### [Task directions]
Produce the listing below again, exactly as shown.

┄┄┄┄┄┄

Calculated properties

compound & symmetry & system & measured & method & remark & result \\
\hline
cadmium(II) telluride & - & -0.75% biaxial strain in the (001) plane & - & DFT-LDA & - & lowest zone-center optical phonon frequency (negative if imaginary) 152.0 cm^-1 \\
LiNd$_{2}$AgBi$_{4}$ & P-4m2 & - & - & PET-OMat-S (machine-learned potential) & - & V/N 27.9 Å³ per atom \\
GaAlNP & Pmm2 & - & - & SevenNet-0 (machine-learned potential) & - & K$_{0}$ 87 GPa \\
MgZnAl4O8 & Cm & +0.75% biaxial strain in the (001) plane & - & rigid-ion Morse (force field) & - & E(ε) − E(0) 0.649 meV atom⁻¹; average in-plane stress (σ$_{xx}$ + σ$_{yy}$)/2 (tensile > 0) 1.446 GPa \\
cubic CaVO3 & Pm-3m & - & - & DFT (PBE) & - & DOS near E$_{F}$ (about ±0.2 eV) 0.304 states/eV per atom \\
HfTiO4 & P-4m2 & at 12 GPa & HfTiO4 (orthorhombic, Pbcn): optical gap = 3.42 eV (nanostructure, nanocrystalline sputtered film, allowed indirect transition, optical transmission) & DFT (PBE) & - & calculated energy band gap 2.41 eV \\
CuGaW$_{2}$O$_{8}$ & P2 & +3% biaxial strain in the (001) plane, other dimensions held & - & DFT (PBEsol) & - & average in-plane stress (σ$_{xx}$ + σ$_{yy}$)/2 (tensile > 0) 8.960 GPa \\
TiSi$_{4}$C$_{5}$ & P3m1 & - & - & PET-OMat-S (machine-learned potential) & - & isotropic shear modulus μ (Hill approximation) 107.7 GPa; E$_{VRH}$ 272.1 GPa; C$_{11}$ 408.2 GPa; C$_{12}$ 100.7 GPa; C$_{13}$ 63.40 GPa; C$_{33}$ 451.1 GPa \\
alumotantite (aluminum orthotantalate) & - & +1% uniaxial strain along [010] & - & DFT (PBEsol) & - & distance from tantalum to the furthest atom in its first coordination sphere 2.084 Å; ⟨ε$_{⊥}$⟩ -0.290 % \\
AgAu$_{3}$O$_{2}$ & R-3m & -0.75% biaxial strain in the (0001) plane & - & revPBE & - & effective mass of electrons 0.92 m_e \\
ordered MoS$_{0.25}$Se$_{0.25}$Te$_{1.5}$ & Pm & -1.5% uniaxial strain along [010] & - & r2SCAN meta-GGA & - & effective mass of electrons 0.54 m_e \\
CaTiMoO$_{6}$ & P312 & +2% uniaxial strain along [0001], other dimensions held & - & r2SCAN meta-GGA & - & mean nearest-neighbour (NN) spacing 1.978 Å; shortest bond length from Mo to its first coordination sphere 1.918 Å; distance from molybdenum to the furthest atom in its first coordination sphere 1.918 Å \\
Al$_{2}$LuScO$_{6}$ & P-6m2 & - & - & DFT (PBEsol) & - & lowest zone-center optical phonon frequency (negative if imaginary) -221.8 cm^-1; mean clamped-ion dielectric constant 4.255; direction-averaged n(0) 2.063; optical anisotropy Δn (n$_{e}$ − n$_{o}$) -0.060 \\
In$_{2}$GeSiO$_{7}$ & Cm & +1.2% biaxial strain in the (010) plane & - & DFT (PBE) & - & lattice parameter a 6.802 Å; lattice constant b 8.746 Å; lattice constant c 4.947 Å; density ρ 5.114 g/cm^3; mean nearest-neighbour (NN) spacing 1.778 Å; shortest bond length from O to its first coordination sphere 1.627 Å \\
dibismuth tritelluride & - & ultrathin sheet & - & r2SCAN+D3(BJ) & - & electron affinity 4.24 eV \\
nickelous bromide & R-3m & +0.8% biaxial strain in the (0001) plane & - & PBE+D3(BJ) & without LO-TO splitting & ω$_{max}$(Γ) 201 cm^-1 \\
O6 Pb2 S1 Se1 & Pm & - & - & SCAN & - & V/N 14.9 Å³ per atom \\
TiV2NbO8 & Pm & +2% biaxial strain in the (010) plane, other dimensions held & - & DFT (PBE) & - & total magnetic moment per atom 0.25 μB/atom \\
rutile SnO2 & P42/mnm & +3.6% shear strain between [100] and [001] & unstrained SnO2 (rutile, P42/mnm): band gap = 3.6 eV (single crystal) & WC & - & calculated minimum direct band gap 0.863 eV \\
delta-TiH2 & Fm-3m & at 4.5 GPa & TiH2 (Fm-3m) at ambient pressure: band gap = 0 eV (metallic, no gap) & r2SCAN meta-GGA & - & calculated energy band gap 0.00 eV \\
WGeSi & Cmcm & - & - & DFT-LDA & - & distance from tungsten to the furthest atom in its first coordination sphere 2.708 Å \\
Mg4ZrN4 & P-43m & +1.5% biaxial strain in the (001) plane & - & DFT (PBE) & - & V/N 13.7 Å³ per atom \\
calcite-type nitrate of soda & - & -2% biaxial strain in the (0001) plane & NaNO3 (R-3c): highest zone-centre phonon = 1384 cm⁻¹ (powder, film, micro-Raman) & PBE+D3 & without LO-TO splitting & ω$_{max}$(Γ) 1350 cm^-1 \\
L11 PtCu & - & +1% biaxial strain in the (0001) plane & - & BLYP & - & V/N 15.1 Å³ per atom \\
GaAl5PAs5 & P3m1 & -1.5% biaxial strain in the (0001) plane & - & GFN1-xTB (tight binding) & - & V/N 17.0 Å³ per atom \\
CoAl2 & P-3m1 & spins alternating (10-10) planes & - & DFT-LDA & - & DOS near E$_{F}$ (about ±0.4 eV) 0.666 states/eV per atom; largest single-site spin moment (m$_{max}$) 0.000 μ_B; relative energy (reference: run with ferromagnetic initial moments) -0.53 meV per Co atom \\
SnMoS$_{4}$ & P3m1 & - & - & r2SCAN+rVV10 & - & DOS near E$_{F}$ (about ±0.2 eV) 0.230 states/eV per atom \\
ordered In$_{0.5}$Al$_{1.5}$O$_{3}$ & R-3 & - & - & DFT-LDA & - & heat of formation -2.85 eV atom⁻¹ \\
PbGe$_{2}$C & P3m1 & -3% biaxial strain in the (0001) plane & - & optB88-vdW & - & DOS near E$_{F}$ (about ±0.2 eV) 0.427 states/eV per atom; average electron speed at the Fermi level 5.836 10⁵ m/s \\
Sr3ReH7 & P63/mmc & +1.5% uniaxial strain along [0001] & - & DFT (PBEsol) & - & hole effective mass (harmonic mean over directions) 2.281 m_e; E(ε) − E(0) 0.736 meV atom⁻¹; stress along the uniaxial loading direction (positive for tension) 1.347 GPa \\
L12 Pt3Zn & Pm-3m & +3% uniaxial strain along [001], other dimensions held & - & DFT (PBE) & - & DOS near E$_{F}$ (about ±0.2 eV) 0.943 states/eV per atom; E(ε) − E(0) 11.18 meV atom⁻¹; stress along the uniaxial loading direction (positive for tension) 7.498 GPa \\
BaHg$_{2}$Si$_{2}$Se$_{7}$ & Pc & +3% biaxial strain in the (001) plane & - & DFT (PBE) & - & effective mass of electrons 0.35 m_e \\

┄┄┄┄┄┄

### [Task output]
Calculated properties

compound & symmetry & system & measured & method & remark & result \\
\hline
cadmium(II) telluride & - & -0.75% biaxial strain in the (001) plane & - & DFT-LDA & - & lowest zone-center optical phonon frequency (negative if imaginary) 152.0 cm^-1 \\
LiNd$_{2}$AgBi$_{4}$ & P-4m2 & - & - & PET-OMat-S (machine-learned potential) & - & V/N 27.9 Å³ per atom \\
GaAlNP & Pmm2 & - & - & SevenNet-0 (machine-learned potential) & - & K$_{0}$ 87 GPa \\
MgZnAl4O8 & Cm & +0.75% biaxial strain in the (001) plane & - & rigid-ion Morse (force field) & - & E(ε) − E(0) 0.649 meV atom⁻¹; average in-plane stress (σ$_{xx}$ + σ$_{yy}$)/2 (tensile > 0) 1.446 GPa \\
cubic CaVO3 & Pm-3m & - & - & DFT (PBE) & - & DOS near E$_{F}$ (about ±0.2 eV) 0.304 states/eV per atom \\
HfTiO4 & P-4m2 & at 12 GPa & HfTiO4 (orthorhombic, Pbcn): optical gap = 3.42 eV (nanostructure, nanocrystalline sputtered film, allowed indirect transition, optical transmission) & DFT (PBE) & - & calculated energy band gap 2.41 eV \\
CuGaW$_{2}$O$_{8}$ & P2 & +3% biaxial strain in the (001) plane, other dimensions held & - & DFT (PBEsol) & - & average in-plane stress (σ$_{xx}$ + σ$_{yy}$)/2 (tensile > 0) 8.960 GPa \\
TiSi$_{4}$C$_{5}$ & P3m1 & - & - & PET-OMat-S (machine-learned potential) & - & isotropic shear modulus μ (Hill approximation) 107.7 GPa; E$_{VRH}$ 272.1 GPa; C$_{11}$ 408.2 GPa; C$_{12}$ 100.7 GPa; C$_{13}$ 63.40 GPa; C$_{33}$ 451.1 GPa \\
alumotantite (aluminum orthotantalate) & - & +1% uniaxial strain along [010] & - & DFT (PBEsol) & - & distance from tantalum to the furthest atom in its first coordination sphere 2.084 Å; ⟨ε$_{⊥}$⟩ -0.290 % \\
AgAu$_{3}$O$_{2}$ & R-3m & -0.75% biaxial strain in the (0001) plane & - & revPBE & - & effective mass of electrons 0.92 m_e \\
ordered MoS$_{0.25}$Se$_{0.25}$Te$_{1.5}$ & Pm & -1.5% uniaxial strain along [010] & - & r2SCAN meta-GGA & - & effective mass of electrons 0.54 m_e \\
CaTiMoO$_{6}$ & P312 & +2% uniaxial strain along [0001], other dimensions held & - & r2SCAN meta-GGA & - & mean nearest-neighbour (NN) spacing 1.978 Å; shortest bond length from Mo to its first coordination sphere 1.918 Å; distance from molybdenum to the furthest atom in its first coordination sphere 1.918 Å \\
Al$_{2}$LuScO$_{6}$ & P-6m2 & - & - & DFT (PBEsol) & - & lowest zone-center optical phonon frequency (negative if imaginary) -221.8 cm^-1; mean clamped-ion dielectric constant 4.255; direction-averaged n(0) 2.063; optical anisotropy Δn (n$_{e}$ − n$_{o}$) -0.060 \\
In$_{2}$GeSiO$_{7}$ & Cm & +1.2% biaxial strain in the (010) plane & - & DFT (PBE) & - & lattice parameter a 6.802 Å; lattice constant b 8.746 Å; lattice constant c 4.947 Å; density ρ 5.114 g/cm^3; mean nearest-neighbour (NN) spacing 1.778 Å; shortest bond length from O to its first coordination sphere 1.627 Å \\
dibismuth tritelluride & - & ultrathin sheet & - & r2SCAN+D3(BJ) & - & electron affinity 4.24 eV \\
nickelous bromide & R-3m & +0.8% biaxial strain in the (0001) plane & - & PBE+D3(BJ) & without LO-TO splitting & ω$_{max}$(Γ) 201 cm^-1 \\
O6 Pb2 S1 Se1 & Pm & - & - & SCAN & - & V/N 14.9 Å³ per atom \\
TiV2NbO8 & Pm & +2% biaxial strain in the (010) plane, other dimensions held & - & DFT (PBE) & - & total magnetic moment per atom 0.25 μB/atom \\
rutile SnO2 & P42/mnm & +3.6% shear strain between [100] and [001] & unstrained SnO2 (rutile, P42/mnm): band gap = 3.6 eV (single crystal) & WC & - & calculated minimum direct band gap 0.863 eV \\
delta-TiH2 & Fm-3m & at 4.5 GPa & TiH2 (Fm-3m) at ambient pressure: band gap = 0 eV (metallic, no gap) & r2SCAN meta-GGA & - & calculated energy band gap 0.00 eV \\
WGeSi & Cmcm & - & - & DFT-LDA & - & distance from tungsten to the furthest atom in its first coordination sphere 2.708 Å \\
Mg4ZrN4 & P-43m & +1.5% biaxial strain in the (001) plane & - & DFT (PBE) & - & V/N 13.7 Å³ per atom \\
calcite-type nitrate of soda & - & -2% biaxial strain in the (0001) plane & NaNO3 (R-3c): highest zone-centre phonon = 1384 cm⁻¹ (powder, film, micro-Raman) & PBE+D3 & without LO-TO splitting & ω$_{max}$(Γ) 1350 cm^-1 \\
L11 PtCu & - & +1% biaxial strain in the (0001) plane & - & BLYP & - & V/N 15.1 Å³ per atom \\
GaAl5PAs5 & P3m1 & -1.5% biaxial strain in the (0001) plane & - & GFN1-xTB (tight binding) & - & V/N 17.0 Å³ per atom \\
CoAl2 & P-3m1 & spins alternating (10-10) planes & - & DFT-LDA & - & DOS near E$_{F}$ (about ±0.4 eV) 0.666 states/eV per atom; largest single-site spin moment (m$_{max}$) 0.000 μ_B; relative energy (reference: run with ferromagnetic initial moments) -0.53 meV per Co atom \\
SnMoS$_{4}$ & P3m1 & - & - & r2SCAN+rVV10 & - & DOS near E$_{F}$ (about ±0.2 eV) 0.230 states/eV per atom \\
ordered In$_{0.5}$Al$_{1.5}$O$_{3}$ & R-3 & - & - & DFT-LDA & - & heat of formation -2.85 eV atom⁻¹ \\
PbGe$_{2}$C & P3m1 & -3% biaxial strain in the (0001) plane & - & optB88-vdW & - & DOS near E$_{F}$ (about ±0.2 eV) 0.427 states/eV per atom; average electron speed at the Fermi level 5.836 10⁵ m/s \\
Sr3ReH7 & P63/mmc & +1.5% uniaxial strain along [0001] & - & DFT (PBEsol) & - & hole effective mass (harmonic mean over directions) 2.281 m_e; E(ε) − E(0) 0.736 meV atom⁻¹; stress along the uniaxial loading direction (positive for tension) 1.347 GPa \\
L12 Pt3Zn & Pm-3m & +3% uniaxial strain along [001], other dimensions held & - & DFT (PBE) & - & DOS near E$_{F}$ (about ±0.2 eV) 0.943 states/eV per atom; E(ε) − E(0) 11.18 meV atom⁻¹; stress along the uniaxial loading direction (positive for tension) 7.498 GPa \\
BaHg$_{2}$Si$_{2}$Se$_{7}$ & Pc & +3% biaxial strain in the (001) plane & - & DFT (PBE) & - & effective mass of electrons 0.35 m_e \\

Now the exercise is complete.